Publication Date

2007

Publication Title

University of Pennsylvania Law Review

Abstract

Most people do not hold those who intentionally flout property laws in particularly high regard. The overridingly negative view of the property lawbreaker as a "wrongdoer" comports with the status of property rights within our characteristically individualist, capitalist, political culture. This reflexively dim view of property lawbreakers is also shared, to a large degree, by property theorists, many of whom regard property rights as a relatively fixed constellation of entitlements that collectively produce stability and efficiency through an orderly system of ownership. In this Article, Professors Peihalver and Katyal seek partially to rehabilitate the reviled character of the intentional property lawbreaker, and to show how property outlaws have played an important role in the evolution and transfer of property entitlements. The authors develop a typology of the property outlaw by distinguishing between "acquisitive" and "expressive" outlaws.

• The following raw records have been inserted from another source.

Relaxed structures from a DFT study of HCOOH adsorbed on Rh(111) precovered with 9.9 CO per nm²

They can include metastable forms and reference structures, such as a clean host or a free molecule. Learned potentials proposed many of the starting structures, and made any amorphous part.

A slab (C11H2O12Rh64), relaxed in rev-vdW-DF2 with the first 32 atoms held:
89
Lattice="10.7803 0 0 -5.3901 9.336 0 0 0 25" pbc="T T F"
Rh 0 1.556 6
Rh 2.695 1.556 6
Rh 5.39 1.556 6
Rh 8.085 1.556 6
Rh -1.347 3.89 6
Rh 1.347 3.89 6
Rh 4.043 3.89 6
Rh 6.738 3.89 6
Rh -2.695 6.224 6
Rh 0 6.224 6
Rh 2.695 6.224 6
Rh 5.39 6.224 6
Rh -4.043 8.558 6
Rh -1.348 8.558 6
Rh 1.348 8.558 6
Rh 4.043 8.558 6
Rh 1.347 0.778 8.2
Rh 4.043 0.778 8.2
Rh 6.738 0.778 8.2
Rh 9.433 0.778 8.2
Rh 0 3.112 8.2
Rh 2.695 3.112 8.2
Rh 5.39 3.112 8.2
Rh 8.085 3.112 8.2
Rh -1.347 5.446 8.2
Rh 1.347 5.446 8.2
Rh 4.043 5.446 8.2
Rh 6.738 5.446 8.2
Rh -2.695 7.78 8.2
Rh 0 7.78 8.2
Rh 2.695 7.78 8.2
Rh 5.39 7.78 8.2
Rh 5.382 0.004 10.383
Rh 10.776 -0.001 10.355
Rh 1.342 2.344 10.383
Rh 4.035 2.336 10.367
Rh 6.734 2.34 10.381
Rh 9.418 2.342 10.368
Rh 0.008 4.665 10.382
Rh 2.686 4.668 10.38
Rh 5.397 4.666 10.373
Rh 8.076 4.67 10.381
Rh -1.354 7.012 10.379
Rh 1.333 7.012 10.364
Rh 4.042 7.009 10.354
Rh 6.733 7.005 10.366
Rh -2.691 9.332 10.372
Rh 2.701 9.334 10.359
Rh 4.036 8.562 12.488
Rh 2.698 1.565 12.599
Rh 5.399 1.558 12.644
Rh -1.339 3.899 12.636
Rh 1.346 3.874 12.572
Rh 4.04 3.909 12.636
Rh -2.69 6.224 12.634
Rh 0 6.223 12.63
Rh 5.373 6.236 12.646
Rh 0.004 1.544 12.68
Rh 8.091 1.54 12.659
Rh 6.738 3.893 12.662
Rh 2.706 6.244 12.653
Rh -4.059 8.566 12.668
Rh -1.353 8.567 12.661
Rh 1.369 8.569 12.657
C 3.983 2.364 14.038
C 1.071 0.622 14.143
C 6.806 0.741 14.117
C -1.328 2.322 14.082
C -1.307 5.437 14.088
C 3.989 5.509 14.104
C 1.399 7.025 14.065
C 6.681 7.007 14.078
C 6.714 3.887 14.516
C -1.38 8.582 14.514
O 1.342 4.089 14.704
O 3.951 2.338 15.221
O 1.17 0.655 15.315
O 6.768 0.763 15.292
O -1.338 2.359 15.263
O -1.318 5.45 15.266
O 4 5.485 15.282
O 1.364 7.019 15.253
O 6.71 6.973 15.256
O 6.702 3.881 15.662
O -1.39 8.585 15.66
C 1.344 3.732 15.886
H 1.33 2.686 16.22
H 1.369 5.515 16.487
O 1.359 4.598 16.869

A slab (C11H2O12Rh64), relaxed in rev-vdW-DF2 with the first 32 atoms held:
89
Lattice="10.7803 0 0 -5.3901 9.336 0 0 0 25" pbc="T T F"
Rh 0 1.556 6
Rh 2.695 1.556 6
Rh 5.39 1.556 6
Rh 8.085 1.556 6
Rh -1.347 3.89 6
Rh 1.347 3.89 6
Rh 4.043 3.89 6
Rh 6.738 3.89 6
Rh -2.695 6.224 6
Rh 0 6.224 6
Rh 2.695 6.224 6
Rh 5.39 6.224 6
Rh -4.043 8.558 6
Rh -1.348 8.558 6
Rh 1.348 8.558 6
Rh 4.043 8.558 6
Rh 1.347 0.778 8.2
Rh 4.043 0.778 8.2
Rh 6.738 0.778 8.2
Rh 9.433 0.778 8.2
Rh 0 3.112 8.2
Rh 2.695 3.112 8.2
Rh 5.39 3.112 8.2
Rh 8.085 3.112 8.2
Rh -1.347 5.446 8.2
Rh 1.347 5.446 8.2
Rh 4.043 5.446 8.2
Rh 6.738 5.446 8.2
Rh -2.695 7.78 8.2
Rh 0 7.78 8.2
Rh 2.695 7.78 8.2
Rh 5.39 7.78 8.2
Rh 5.386 -0.001 10.385
Rh 1.342 2.349 10.374
Rh 4.037 2.339 10.355
Rh 6.732 2.34 10.378
Rh 9.417 2.339 10.357
Rh 0.006 4.669 10.38
Rh 2.686 4.674 10.379
Rh 5.398 4.667 10.371
Rh 8.072 4.67 10.373
Rh -1.351 7.009 10.379
Rh 1.338 7.013 10.36
Rh 4.037 7.01 10.377
Rh 6.728 7.006 10.357
Rh -2.687 9.328 10.365
Rh 2.696 9.334 10.383
Rh 5.378 9.33 10.364
Rh 0.011 1.55 12.569
Rh 2.676 1.556 12.573
Rh 5.391 1.556 12.649
Rh 8.078 1.553 12.648
Rh 1.345 3.847 12.573
Rh -1.342 3.902 12.63
Rh 4.036 3.906 12.632
Rh -2.688 6.221 12.641
Rh -0.002 6.223 12.63
Rh 2.691 6.229 12.633
Rh 5.377 6.217 12.639
Rh -4.048 8.571 12.582
Rh 6.735 3.892 12.658
Rh -1.381 8.578 12.665
Rh 1.347 8.566 12.651
Rh 4.069 8.574 12.668
C -1.303 2.36 14.011
C 3.993 2.36 14.014
C 6.732 6.997 14.023
C 6.723 0.78 14.101
C -1.315 5.439 14.085
C 3.973 5.44 14.089
C 1.34 6.987 14.062
C 6.726 3.897 14.513
C -1.443 8.614 14.514
C 4.118 8.615 14.518
O 1.338 4.07 14.686
O -1.207 2.309 15.193
O 3.898 2.309 15.197
O 1.338 6.98 15.248
O -4.049 7.095 15.202
O 6.725 0.785 15.279
O -1.316 5.441 15.265
O 3.981 5.441 15.269
O 6.724 3.898 15.659
O -1.463 8.627 15.661
O 4.134 8.629 15.665
C 1.34 3.517 15.788
H 1.346 2.431 15.951
H 1.331 5.175 16.666
O 1.336 4.214 16.899

A slab (C11H2O12Rh64), relaxed in rev-vdW-DF2 with the first 32 atoms held:
89
Lattice="10.7803 0 0 -5.3901 9.336 0 0 0 25" pbc="T T F"
Rh 0 1.556 6
Rh 2.695 1.556 6
Rh 5.39 1.556 6
Rh 8.085 1.556 6
Rh -1.347 3.89 6
Rh 1.347 3.89 6
Rh 4.043 3.89 6
Rh 6.738 3.89 6
Rh -2.695 6.224 6
Rh 0 6.224 6
Rh 2.695 6.224 6
Rh 5.39 6.224 6
Rh -4.043 8.558 6
Rh -1.348 8.558 6
Rh 1.348 8.558 6
Rh 4.043 8.558 6
Rh 1.347 0.778 8.2
Rh 4.043 0.778 8.2
Rh 6.738 0.778 8.2
Rh 9.433 0.778 8.2
Rh 0 3.112 8.2
Rh 2.695 3.112 8.2
Rh 5.39 3.112 8.2
Rh 8.085 3.112 8.2
Rh -1.347 5.446 8.2
Rh 1.347 5.446 8.2
Rh 4.043 5.446 8.2
Rh 6.738 5.446 8.2
Rh -2.695 7.78 8.2
Rh 0 7.78 8.2
Rh 2.695 7.78 8.2
Rh 5.39 7.78 8.2
Rh 2.691 0 10.36
Rh 8.083 0.001 10.377
Rh 1.333 2.335 10.367
Rh 4.037 2.343 10.379
Rh 6.737 2.333 10.362
Rh 9.429 2.334 10.374
Rh -2.685 4.667 10.378
Rh -0.013 4.671 10.378
Rh 2.703 4.663 10.378
Rh 5.38 4.669 10.375
Rh -4.045 7.005 10.359
Rh -1.354 7.004 10.361
Rh 1.338 7.012 10.376
Rh 4.034 7.015 10.363
Rh -5.386 9.335 10.368
Rh 0.004 9.328 10.376
Rh 5.379 1.552 12.627
Rh 8.07 1.567 12.577
Rh 1.356 3.903 12.637
Rh 4.048 3.876 12.568
Rh 6.734 3.904 12.629
Rh -2.71 6.231 12.648
Rh -0.002 6.224 12.633
Rh 2.688 6.216 12.622
Rh 5.398 6.211 12.647
Rh -4.056 8.568 12.554
Rh -1.361 8.56 12.644
Rh -0.002 1.561 12.663
Rh 2.715 1.557 12.666
Rh -1.347 3.858 12.662
Rh 1.371 8.576 12.662
Rh 4.043 8.555 12.678
C 0.043 0.003 14.024
C 6.685 2.365 14.018
C 3.919 0.696 14.104
C 1.551 2.477 14.092
C 1.341 5.465 14.086
C 6.709 5.535 14.103
C 4.016 6.884 14.051
C -1.392 7.009 14.075
C -1.334 3.746 14.514
C 1.443 8.625 14.513
O 4.072 4.059 14.72
O 6.75 2.32 15.2
O 3.994 6.912 15.239
O -5.241 9.291 15.2
O 3.979 0.692 15.282
O 1.501 2.473 15.269
O 1.343 5.476 15.264
O 6.716 5.495 15.28
O -1.364 6.993 15.252
O -1.323 3.693 15.66
O 1.476 8.641 15.66
C 4.123 3.712 15.904
H 4.204 2.669 16.241
H 4.02 5.492 16.503
O 4.082 4.577 16.886

A slab (C11H2O12Rh64), relaxed in rev-vdW-DF2 with the first 32 atoms held:
89
Lattice="10.7803 0 0 -5.3901 9.336 0 0 0 25" pbc="T T F"
Rh 0 1.556 6
Rh 2.695 1.556 6
Rh 5.39 1.556 6
Rh 8.085 1.556 6
Rh -1.347 3.89 6
Rh 1.347 3.89 6
Rh 4.043 3.89 6
Rh 6.738 3.89 6
Rh -2.695 6.224 6
Rh 0 6.224 6
Rh 2.695 6.224 6
Rh 5.39 6.224 6
Rh -4.043 8.558 6
Rh -1.348 8.558 6
Rh 1.348 8.558 6
Rh 4.043 8.558 6
Rh 1.347 0.778 8.2
Rh 4.043 0.778 8.2
Rh 6.738 0.778 8.2
Rh 9.433 0.778 8.2
Rh 0 3.112 8.2
Rh 2.695 3.112 8.2
Rh 5.39 3.112 8.2
Rh 8.085 3.112 8.2
Rh -1.347 5.446 8.2
Rh 1.347 5.446 8.2
Rh 4.043 5.446 8.2
Rh 6.738 5.446 8.2
Rh -2.695 7.78 8.2
Rh 0 7.78 8.2
Rh 2.695 7.78 8.2
Rh 5.39 7.78 8.2
Rh 10.767 0 10.371
Rh 1.343 2.346 10.369
Rh 4.021 2.336 10.374
Rh 6.734 2.343 10.371
Rh 9.424 2.339 10.359
Rh 0.002 4.668 10.378
Rh 2.685 4.672 10.38
Rh 5.397 4.666 10.372
Rh 8.077 4.67 10.373
Rh -4.056 7.024 10.385
Rh -1.346 7.003 10.359
Rh 1.345 7.003 10.364
Rh 4.035 7.008 10.379
Rh -2.689 9.332 10.357
Rh 0 9.333 10.359
Rh 2.695 9.334 10.377
Rh -0.003 1.559 12.548
Rh -1.372 8.571 12.485
Rh 2.711 1.545 12.622
Rh 8.079 1.548 12.633
Rh -1.342 3.901 12.638
Rh 4.048 3.907 12.636
Rh 6.746 3.887 12.647
Rh 2.695 6.224 12.636
Rh 5.38 6.214 12.642
Rh -4.029 8.569 12.639
Rh 5.399 1.537 12.659
Rh 1.349 3.868 12.664
Rh -2.675 6.233 12.665
Rh -0.014 6.237 12.652
Rh 1.33 8.562 12.655
Rh 4.062 8.568 12.659
C 9.435 2.326 14.008
C 4.119 2.36 14.013
C 6.759 6.887 14.049
C 6.621 0.711 14.116
C 4.027 5.445 14.097
C -1.346 5.55 14.114
C 1.286 7.027 14.082
C 1.341 3.816 14.509
C 6.773 3.858 14.503
C 4.052 8.573 14.502
O 1.686 0.508 14.75
O -1.242 2.258 15.186
O 4.061 2.356 15.208
O 6.732 6.956 15.23
O 6.667 0.735 15.292
O 4.02 5.446 15.275
O -1.337 5.501 15.29
O 1.32 7.005 15.26
O 6.79 3.839 15.65
O 1.349 3.786 15.658
O 4.037 8.561 15.651
C 1.606 0.383 15.981
H 3.023 1.581 16.352
H -4.515 9.054 16.462
O 2.363 1.013 16.84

They show that both types of property outlaw have enabled the reevaluation of and, at times, productive shifts in, the distribution or content of property entitlements. What emerges from this study is a vision of property law that looks beyond its capacity for fostering order and stability, focusing instead on its dynamic function as a site for the resolution of conflict between owners and nonowners. The authors argue that, if property is to perform this function, the law should be careful not to overdeter nonviolent refusals to abide by existing property arrangements.